Despite reporting a GAAP net loss of $4.3 billion, due to separate one-time charges from the $35.3 billion acquisition of Discover, other Q2 highlights included Capital One’s credit card loans surging 72% to $269.7 billion while deposits rose 27% to $468.1 billion.
Image Source: Zacks Investment Research
Discover’s Loan Boost
Notably, Capital One acquired $98.3 billion of domestic card loans from Discover with what CFO Andre Young said was a net fair value discount of $220 million. Additionally, Capital One acquired $9.9 billion of personal loans with a net fair value discount of $114 million, along with $106.7 billion of deposits with a net fair value discount of $30 million.

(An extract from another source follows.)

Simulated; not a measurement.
{"formula": "SrEuI4", "space_group": "P2/m", "property": "Mössbauer parameters", "of": {"nucleus": "151Eu"}, "method": {"name": "r²SCAN+rVV10", "program": "dft", "known_error": "In our tests its isomer shifts missed 26 measured ones by 1.3 mm/s on average, of a range of 14."}, "notes": ["The parameters are for atoms at rest. Velocities are for the γ ray of 21.54 keV. The coupling is eQVzz, for the ground level's tabulated quadrupole moment Q of +903 mb (Stone, IAEA, INDC(NDS)-0833, 2021).", "The isomer shift is against EuF₃, from the density at the nucleus by a straight line that is fitted to the measured shifts of 26 sites. It spreads the shifts of Eu(II) about half as widely again as they are measured. For Eu(III) it has held only in oxides and a fluoride. Beside Cl and Br, r²SCAN left that ion partly divalent, and its shift 4 mm/s too low. We haven't compared this nucleus's calculated couplings with measured ones.", "Spin–orbit coupling is left out, which can move the gradients at and beside Eu and I. In our tests it moved some heavy elements' by next to nothing, and Bi's in Bi₂Se₃ by over half.", "The gradients are those of the magnetic state, whose order, uneven filling of the orbitals or slight distortion can give a site a gradient or an asymmetry that the structure's symmetry forbids.", "The remaining notes are on the crystal's structure and ground state.", "r²SCAN can make the volume of a compound of divalent Eu 5% too small.", "r²SCAN puts europium's filled 4f states too high, so the real gap may be much wider than r²SCAN's.", "With spin–orbit coupling a gap in r²SCAN+rVV10 is usually too narrow, so it needn't be nearer the real one than the gap without.", "r²SCAN+rVV10 can choose the wrong magnetic order, or give one to a crystal that really has none."], "caution": "The crystal's structure or ground state is in some doubt; see the notes after the results.", "structure": {"cell": {"a": 7.477, "b": 4.708, "c": 8.162, "beta": 111.32}, "sites": [["Sr", "1a", 0, 0, 0], ["Eu", "1f", 0, 0.5, 0.5], ["I", "2m", 0.2582, 0, 0.7497], ["I", "2n", 0.2592, 0.5, 0.2561]], "relaxed_in": "r²SCAN+rVV10", "starting_structure": "a calculated one from the Alexandria database"}, "values": {"sites": {"Eu": {"isomer_shift_mm_per_s": -13.5, "quadrupole_coupling_mm_per_s": 2.59, "Vzz_1e21_V_per_m2": 2.06, "asymmetry": 0.02, "Vzz_axis": "at 63° to its shortest bond (to I)"}}}, "ground_state": {"method": "r²SCAN+rVV10", "program": "dft", "energy_above_hull_meV_per_atom": 14, "magnetic_order": "ferromagnetic", "kind_of_order_is_decided_in_this_method": false}, "notes_on_the_results": {"notes": ["No hyperfine field is given, since in our tests at Eu and Gd its contact part was 3 to 8 times the whole measured field.", "The remaining notes are on the crystal's structure and ground state.", "The magnetic order is undecided, since the lowest states are too close to rank with confidence.", "The gap depends on the order: in r²SCAN+rVV10 and on the same k-points, another state, with opposed spins and no net moment, has a gap that is 0.10 eV wider."]}, "run_times": {"this_property": ["r²SCAN+rVV10 single point with electric field gradients (6 atoms, 160 k-points, spin-polarised): 24 s on 16 vCPUs (AMD EPYC)."]}}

Capital One also acquired $7.9 billion of home loans, which have been marked as held for sale and are now included in its discontinued operations.
Capital One Reconfirms its Full-Year Outlook
Amid the recent Discover acquisition, Capital One still reconfirmed its full-year fiscal 2025 outlook, expecting revenue to increase 36% to $53.29 billion, which came in above the current Zacks Consensus of $52.3 billion. Furthermore, Capital One still expects annual earnings to be up 9% to $15.25 per share, although this was below previous updated expectations of $15.51.
Capital One’s Attractive Valuation
Intriguing to long-term investors is that at 14X forward earnings, Capital One stock still trades nicely beneath the benchmark S&P 500’s 24X. Plus, Capital One trades at an even steeper discount to Visa and Mastercard’s forward earnings multiples of 30X and 34X, respectively.
COF also trades under the optimum level of less than 2X forward sales, while Visa and Mastercard stock trade at more than 17X, with the S&P 500’s average at 5.4X.
Image Source: Zacks Investment Research
Conclusion & Final Thoughts
While Capital One wasn’t able to raise its full-year guidance after crushing earnings expectations, reconfirming its outlook was still a meaningful sign that the Discover acquisition is paying off. For now, Capital One stock lands a Zacks Rank #3 (Hold) and surely offers long-term value to investors at current levels.
That said, more upside (and a buy rating) will likely depend on what is hopefully a positive trend of earnings estimate revisions for FY26, as FY25 EPS estimates are likely to decline in correlation with the company’s guidance coming in below previous updated projections of $15.51 per share, which had risen over the last 30 days.